Deck the Dacks with rolls of socks. Fa la la la |
December 14, 2009 10:48 AM
How many more sleeps? Do you know? Til Christmas I mean. Well I’m not going to be exact because quite frankly all that will do is scare the bejebus out of me. I have still done zero shopping. Zero.
Today, after I suggested it, we decided to take photos of the 7 grandchildren to then transfer onto a canvas for a lovely Christmas Gift for the Grandparents. Great in theory. Not so much in practice.
I’m sure my two sisters in laws were probably thinking I was insane to start with, but seeing as I’ve been a big fragile of late, decided to let the crazy lady have her way.
The problem being, none of the kids particularly wanted to take photos. It was hot as all shit and a stray kid from another family would just. Not. Piss. Off.
So in a lot of the photos is a suspicious looking Indian kid and seven children failing spectacularly to look and smile at the camera in unison.
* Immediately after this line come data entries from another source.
Estimates, from a fitted model

For each compound: ML-estimated band-gap energy [eV]; ML-estimated bulk modulus [GPa]
Pd0.06Ga0.94Sb, 0.69 57
Gd4Ti3O12, 3.95 180
SbTe0.94Sn0.06I, 1.12 22
Sr2BNiO6, 1.40 100
Ga1.7Cu0.1S2.9, 2.66 46
Hg2.85Co0.15AsS4Cl, 2.25 33
Na3Sb0.96Ge0.04, 1.05 21
Ag1.8K0.2W2Cr3O23, 1.54 21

Predictions of a model fitted to DFT for possibly hypothetical materials:

Ga (010) bonded to ZnO (10−10) by ML-r²SCAN+rVV10 with HSE06 band edges => φBn -0.09 eV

amorphous SiO2/HfO2 with an oxide layer of P, at 10.9×10¹⁴ cations/cm² by ML-r2SCAN meta-GGA (remark: a learned potential made the glass; this method failed a lab check; the HfO2 is largely crystalline) -> threshold shift -0.48 V
BaTe3 in P4/mmm by ML-r2SCAN+rVV10 -> plasma frequency 5.8 eV
Al3Ga13O23 in P63/mmc by ML-HSE06 hybrid DFT -> predicted band gap 3.7 eV
amorphous zirconium silicon oxide (Zr0.86Si0.14O2) by ML-r2SCAN with HSE06's shift (remark: a learned potential made the glass; this method failed a lab check) -> predicted Tauc gap 5.2 eV
monolayer h-BN on Ga(010) by ML-r2SCAN+rVV10 -> unrelaxed work of separation 0.2 J/m²
a-As–Sb–Te–S (18 at.% As, 4 at.% Sb, 13 at.% Te and 65 at.% S) by ML-r2SCAN+D3 (remark: a learned potential made the glass) -> formation energy 0.0 eV/atom
Mg2TeSe in R3m, Ni_Se defect by an ML model of the study of a defect (r2SCAN+rVV10, against HSE06's band edges, with one trapped carrier's self-interaction removed) (remark: further charges may be stable) -> defect's formation energy in mid-gap, under the growth that favours it 2.5 eV
stack of two BiCl3 monolayers by ML-r2SCAN+rVV10 (remark: this method failed a lab check) -> work of separation 0.19 J/m²
amorphous La58Au37Si5 oxide by an ML model of a learned potential -> density 5.6 g/cm³
Ba5Sb4(100)/Sr2TiO4(001) interface, coincidence cell 2 by ML-r2SCAN+rVV10 (remark: this method failed a lab check) -> work of separation 0.5 J/m²
La2TaNbAu6Se8S4 in P-1, (10-4) surface plane by ML-r2SCAN meta-GGA -> ionization potential 5.5 eV
Ca2NbAl3PdW in R3m by ML-r2SCAN meta-GGA -> predicted band gap 0.0 eV
RbKNaH3 in P21/m by ML-r2SCAN meta-GGA -> hole mass 4 m_e
fcc Co(111)/KCuO2(010) interface by ML-r2SCAN+rVV10 (remark: this method failed a lab check) -> work of separation 0.4 J/m²
Cs2Hf8Nb3Ge8Te12Se2 in P3 by ML-r2SCAN+rVV10 -> formation energy -0.9 eV/atom
CaBe2As2 in P-3m1, Be_Ca defect by ML-DD-RSH-CAM (remark: further charges may be stable) -> transition level above valence band (0/-1) 1.1 eV
ZnCa2Sn3Te3O18 in P312, temperature: 300 by ML-r2SCAN meta-GGA -> mean lattice thermal conductivity with one isotope of each element at 300 K by the Boltzmann equation in r2SCAN 6 W/(m K)
Au(001) on CaO(001) (rock salt structure) by ML-r2SCAN+rVV10 (remark: this method failed a lab check) -> work of separation 0.9 J/m²
Ta5Ag in C2/m by ML-r2SCAN meta-GGA -> formation energy 0.1 eV/atom
a-Zr–Si–Te–Se (14 at.% Zr, 12 at.% Si, 28 at.% Te and 46 at.% Se) by ML-r2SCAN+rVV10 (remark: a learned potential made the glass) -> formation energy -0.4 eV/atom
MoAs4O12 in P-1 by ML-r2SCAN+U (remark: without LO-TO splitting) -> highest zone-center phonon 987 cm-1
AgSi2O6 in P-1, (001) surface plane by ML-r2SCAN+U+rVV10 -> surface energy 0.2 J/m2
Pr6Pd13Mg4 in Im-3m by ML-r2SCAN meta-GGA -> resistivity at 300 K 33 μΩ cm
Ca2GeS4 in Pnma, S vacancy by ML-r2SCAN with HSE06 band edges (remark: further charges may be stable) -> transition level above valence band (0/-1) 3.3 eV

How do professional photographers get this process so right? Do they have a substance that is to children what catnip is to pussycats? I tried the bribes of jellybeans and candy canes. That only gets you so far i.e. not far at all.
I had visions of free flowing white dresses fluttering behind the girls whilst they danced down the wooden planks onto the beach. There would be impromptu butterflies descending upon their noses while they Eskimo kissed and the boys would sit and man hug. All in glorious black and white montages that would copy gloriously onto to canvas.
Reality: We didn’t make it past the playground due to hot as shit day and my two boys who if weren’t wrestling, were busy trying to take each other out on the slippery dip. My nephew did not want one bar of our stupid “idea” and resolutely refused to get in any of the photos. I think in toddler speak he told me to shove my candy canes up my arse.
To top it all off, a guy dressed like Santa up top, i.e. Hat and beard and like a patriotic Warwick Capper down below, that is green and gold dicktogs, walked past the kids pushing a wheelbarrow of empty stubbies, presumably from the Surf Club. Disturbing, but probably not as disturbing as when my 3 year repeats the same sentence to the kindy teacher tomorrow morning. That is “Why Santa not wearing shorts today mum?”
All I can say is thank god for photoshop.